Tuesday, November 18 at 1:30pm
This is Not a Film
Jafar Panahi (Iran 2011) 75 min. Persian with English subtitles.
In 2010, Jafar Panahi, among the most influential contemporary Iranian filmmakers, was accused of collusion against the Iranian regime, sentenced to six years in jail and banned from making films for 20 years. While appealing his sentence, and under house arrest, Panahi made this clandestine documentary, shot partially on an iPhone and smuggled into France in a cake for a last-minute submission to Cannes.

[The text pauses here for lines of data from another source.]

O 9.789 -3.424 -9.137
O 3.918 -0.001 -9.147
O 7.816 -0.008 -9.146
O 1.98 3.371 -9.137
La 3.915 -4.53 -7.676
La 7.853 -4.536 -7.654
La 5.878 -1.129 -7.654
La 9.801 -1.141 -7.678
La 0 2.271 -7.664
La 3.916 2.259 -7.654
La 7.854 2.265 -7.676
La 1.968 5.654 -7.678
La 5.89 5.666 -7.654
La 0 9.076 -7.678
La 9.804 -7.927 -7.642
La 1.965 -1.132 -7.642
O 5.884 -5.661 -7.002
O 9.808 -5.662 -6.982
O 0 -2.262 -6.987
O 3.919 -2.263 -6.989
O 7.842 -2.268 -7.007
O 1.961 1.133 -6.982
O 5.884 1.134 -7.002
O 9.815 1.129 -7.024
O 0 4.532 -7.012
O 3.927 4.527 -7.007
O 7.85 4.532 -6.989
O 1.954 7.924 -7.024
O 9.815 -7.924 -5.198
O 3.919 -4.532 -5.233
O 7.842 -4.527 -5.216
O 1.954 -1.129 -5.198
O 5.884 -1.134 -5.22
O 9.807 -1.133 -5.24
O 0 2.263 -5.211
O 3.927 2.268 -5.216
O 7.85 2.263 -5.233
O 1.961 5.662 -5.24
O 5.884 5.661 -5.22
O 0 9.057 -5.235
La 5.878 -5.666 -4.568
La 7.853 -2.259 -4.568
La 5.89 1.129 -4.568
La 9.804 1.133 -4.58
La 0 4.524 -4.558
La 3.916 4.536 -4.568
La 1.965 7.928 -4.58
La 9.801 -5.654 -4.544
La 0 -2.28 -4.544
La 3.915 -2.265 -4.546
La 1.968 1.141 -4.544
La 7.854 4.53 -4.546
O 5.865 -3.394 -3.058
O 9.789 -3.371 -3.085
O 3.952 0.008 -3.076
O 7.851 0 -3.075
O 1.98 3.424 -3.085
O 5.904 3.401 -3.058
O 9.801 3.362 -3.086
O 0 6.779 -3.064
O 3.918 6.795 -3.075
O 7.817 6.803 -3.076
O 1.967 10.157 -3.086
O 0 0.007 -3.029
La 7.8 -4.506 -1.562
La 5.867 -1.124 -1.553
La 9.808 -1.149 -1.554
La 3.969 2.289 -1.562
La 7.863 2.272 -1.551
La 1.96 5.646 -1.554
La 5.901 5.671 -1.554
La 0 9.008 -1.563
La 3.906 9.067 -1.552
La 1.901 -1.095 -1.488
La 0 2.198 -1.485
La 9.868 5.7 -1.488
O 9.711 -5.605 -0.931
O 3.916 -2.262 -0.909
O 7.838 -2.254 -0.895
O 5.899 1.133 -0.891
O 9.803 1.119 -0.89
O 2.058 1.19 -0.932
O 0 4.524 -0.907
O 3.931 4.541 -0.895
O 7.852 4.533 -0.909
O 1.966 7.914 -0.89
O 5.87 7.928 -0.891
O 0 11.214 -0.937

A periodic cell (HLa48O72, charge +1), relaxed in r2SCAN:
121
Lattice="0 13.632 0 11.8057 -6.816 0 0 -6.816 -12.2535" pbc="T T T"
O 9.826 -7.992 -11.361
O 11.796 -4.653 -11.405
O 4.023 -4.481 -11.401
O 7.894 -4.542 -11.362
O 1.972 -1.156 -11.359
O 5.929 -1.107 -11.357
O 7.852 2.281 -11.371
O 5.87 -7.956 -11.342
O 0.013 -4.58 -11.335
O 9.875 -1.137 -11.332
O 3.921 2.308 -11.344
O 1.79 5.782 -11.159
La 7.838 -9.088 -10.698
La 11.803 -9.102 -10.698
La 5.939 -5.678 -10.698
La 9.816 -5.74 -10.703
La 2.111 -5.522 -10.737
La 11.742 -2.479 -10.736
La 7.877 -2.269 -10.696
La 3.972 -2.223 -10.704
La 1.987 1.107 -10.7
La 5.882 1.164 -10.698
La 9.783 1.162 -10.728
La 3.879 4.58 -10.661
H 0.432 6.564 -9.91
O 9.846 -10.248 -9.179
O 3.958 -6.76 -9.212
O 7.875 -6.82 -9.203
O 11.798 -6.839 -9.171
O 1.993 -3.421 -9.215
O 5.928 -3.398 -9.183
O 9.866 -3.438 -9.206
O 3.938 0.009 -9.212
O 7.895 0.002 -9.182
O 1.927 3.36 -9.208
O 5.9 3.414 -9.191
O 11.746 0.029 -9.123
La 9.847 -7.948 -7.668
La 7.864 -4.555 -7.666
La 3.947 -4.543 -7.675
La 1.969 -1.125 -7.675
La 5.902 -1.143 -7.682
La 0.006 2.256 -7.661
La 3.952 2.261 -7.679
La 7.892 2.262 -7.684
La 5.926 5.674 -7.682
La 9.796 -1.173 -7.648
La 2.001 5.655 -7.648
La 0.004 9.136 -7.644
O 5.909 -5.688 -7.016
O 9.829 -5.68 -7.003
O 0.008 -2.268 -7.006
O 3.928 -2.265 -7.033
O 7.864 -2.288 -7.01
O 1.983 1.138 -7.013
O 5.915 1.131 -7.032
O 9.877 1.107 -7.032
O 3.944 4.543 -7.042
O 7.886 4.54 -7.024
O 0.006 4.552 -7.031
O 1.956 7.935 -7.039
O 9.851 -7.947 -5.21
O 3.932 -4.543 -5.247
O 7.858 -4.545 -5.201
O 9.829 -1.159 -5.227
O 1.959 -1.125 -5.232
O 5.898 -1.14 -5.245
O 0.003 2.262 -5.213
O 3.954 2.274 -5.228
O 7.891 2.262 -5.247
O 1.983 5.667 -5.246
O 5.916 5.672 -5.24
O 0.008 9.095 -5.216
La 5.884 -5.693 -4.566
La 9.825 -5.674 -4.558
La 3.922 -2.265 -4.568
La 1.991 1.141 -4.562
La 5.925 1.123 -4.578
La 9.842 1.118 -4.573
La 0.007 4.538 -4.567
La 3.954 4.546 -4.566
La 7.884 4.534 -4.57
La 1.984 7.942 -4.575
La 0.011 -2.271 -4.546
La 7.851 -2.266 -4.55
O 3.932 -0.011 -3.064
O 7.863 -0.013 -3.097
O 1.981 3.418 -3.068
O 5.921 3.408 -3.064
O 9.833 3.395 -3.059
O 0.012 6.798 -3.075
O 3.943 6.821 -3.106
O 1.982 10.237 -3.063
O 5.846 -3.375 -3.032
O 9.839 -3.413 -3.045
O 0.028 -0.018 -2.991
O 7.866 6.811 -3.045
La 7.852 -4.538 -1.568
La 9.826 -1.171 -1.559
La 3.989 2.301 -1.595
La 7.888 2.271 -1.56
La 1.975 5.664 -1.559
La 5.927 5.704 -1.557
La -0.001 9.027 -1.597
La 1.914 -1.103 -1.514
La 5.862 -1.136 -1.539
La 0.005 2.262 -1.544
La 9.846 5.674 -1.541
La 3.917 9.128 -1.542
O 9.822 -5.676 -0.892
O 7.84 -2.269 -0.899
O 5.925 1.128 -0.903
O 9.829 1.097 -0.915
O 2.025 1.172 -0.883
O 0.003 4.524 -0.886
O 7.886 4.549 -0.881
O 3.959 4.572 -0.911
O 1.987 7.936 -0.909
O 5.881 7.974 -0.896
O -0.001 11.291 -0.885
O 3.847 -2.219 -0.814

A periodic cell (HLa48O72, charge -1), relaxed in r2SCAN:
121
Lattice="0 13.632 0 11.8057 -6.816 0 0 -6.816 -12.2535" pbc="T T T"
O 5.917 -7.952 -11.361
O 9.832 -7.939 -11.361
O 7.862 -4.555 -11.357
O 1.972 -1.123 -11.361
O 5.888 -1.136 -11.361
O 3.943 2.261 -11.357
O 3.928 -4.547 -11.342
O 0 -4.432 -11.314
O 9.74 -1.194 -11.32
O 0 2.279 -11.343
O 7.877 2.269 -11.342
O 2.065 5.622 -11.32
La 1.906 -5.718 -10.76
La 9.899 1.098 -10.76
La 0 4.613 -10.762
La 7.887 -9.096 -10.696
La 5.885 -5.688 -10.694
La 9.839 -5.663 -10.693
La 3.918 -2.28 -10.696
La 7.823 -2.297 -10.685
La 0 -2.218 -10.684
La 5.92 1.128 -10.694
La 1.966 1.153 -10.693
La 3.982 4.519 -10.685
O 9.832 -10.188 -9.158
O 3.965 -6.824 -9.169
O 7.875 -6.817 -9.17
O 1.973 -3.372 -9.158
O 5.883 -3.412 -9.189
O 9.818 -3.434 -9.159
O 0 0.016 -9.182
O 3.93 -0.001 -9.17
O 7.84 -0.008 -9.169
O 1.986 3.382 -9.159
O 5.922 3.404 -9.189
O 0 6.809 -9.219
La 9.834 -7.952 -7.663
La 7.877 -4.55 -7.676
La 3.926 -4.544 -7.698
La 1.971 -1.136 -7.663
La 5.897 -1.132 -7.675
La 9.831 -1.145 -7.699
La 0 2.279 -7.686
La 3.927 2.266 -7.675
La 7.879 2.272 -7.698
La 1.974 5.671 -7.699
La 5.908 5.684 -7.675
La 0 9.104 -7.699
O 5.902 -5.678 -7.02
O 9.838 -5.68 -7
O 0 -2.269 -7.005
O 3.931 -2.27 -7.006
O 7.866 -2.275 -7.024
O 1.967 1.136 -7
O 5.903 1.138 -7.02
O 9.845 1.132 -7.043
O 0 4.546 -7.03
O 3.939 4.541 -7.024
O 7.874 4.546 -7.006
O 1.96 7.948 -7.043
O 9.838 -1.136 -5.253
O 1.967 5.68 -5.253
O 9.845 -7.948 -5.21
O 3.931 -4.546 -5.247
O 7.866 -4.541 -5.229
O 1.96 -1.132 -5.21
O 5.902 -1.138 -5.233
O 0 2.27 -5.223
O 3.939 2.275 -5.229
O 7.874 2.27 -5.247
O 5.902 5.678 -5.233
O 0 9.085 -5.248
La 5.897 -5.684 -4.578
La 9.831 -5.671 -4.554
La 0 -2.288 -4.554
La 3.926 -2.272 -4.555
La 7.877 -2.266 -4.578
La 1.974 1.145 -4.554
La 5.908 1.132 -4.578
La 9.834 1.136 -4.59
La 0 4.538 -4.567
La 7.879 4.544 -4.555
La 3.927 4.55 -4.578
La 1.971 7.952 -4.59
O 5.883 -3.404 -3.065
O 9.819 -3.381 -3.094
O 3.964 0.008 -3.085
O 7.875 0 -3.084
O 1.986 3.435 -3.094
O 5.922 3.412 -3.064
O 9.832 3.372 -3.095
O 0 6.8 -3.07
O 3.929 6.816 -3.084
O 7.84 6.824 -3.085
O 1.973 10.188 -3.095
O 0 0.008 -3.035
La 7.823 -4.519 -1.568
La 9.839 -1.153 -1.56
La 5.885 -1.128 -1.559
La 3.982 2.297 -1.568
La 7.887 2.279 -1.557
La 1.966 5.663 -1.56
La 5.919 5.688 -1.559
La 0 9.035 -1.569
La 3.918 9.095 -1.557
La 1.907 -1.098 -1.493
La 0 2.204 -1.491
La 9.898 5.718 -1.493
O 9.74 -5.622 -0.933
O 3.928 -2.269 -0.912
O 7.862 -2.261 -0.897
O 5.917 1.136 -0.893
O 9.833 1.123 -0.892
O 2.064 1.194 -0.933
O 0 4.538 -0.909
O 7.877 4.547 -0.911
O 3.943 4.555 -0.897
O 1.972 7.939 -0.892
O 5.888 7.952 -0.893
O 0 11.248 -0.939
H 0 0 0.001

The film, a collaboration with documentarian Mojtaba Mirtahmasb, is a day-in-the-life chronicle, a statement of political and moral conviction and a reflection on the meaning of the art of filmmaking.
Tuesday, November 25 at 1:30pm
Berberian Sound Studio
Peter Strickland (UK 2012) 90 min. With Toby Jones, Cosimo Fusco. In English and Italian with English subtitles.
A mild-mannered sound engineer arrives in Rome to supervise the soundtrack for a 1970s exploitation horror film called The Equestrian Vortex. But the film-within-the-film is never seen; instead it is left to our imaginations to supply visual analogues for the bloodcurdling screams, squishes, sizzles and splatters that we hear. The suggestive power of sound and an increasingly unhinged protagonist become ever more unsettling as the story’s line between cinema and reality blur Strickland’s meta-horror film, which established the director as an important new voice in British cinema.
Tuesday, December 2 at 1:30pm
Toy Story
John Lasseter (U.S. 1995) 81 min. Voices: Tom Hanks, Tim Allen, Don Rickles, Jim Varney, Wallace Shawn.
Pixar’s first feature, and the first feature created solely with computer-generated imagery, Toy Story proved a sensation, inspiring two sequels, two live stage adaptations and six theme park attractions. In a young boy’s bedroom, toys come to life when noone is looking; Pixar’s emotionally honest, exuberantly animated work delineates the now-iconic characters of Woody and Buzz Lightyear in a fable about friendship.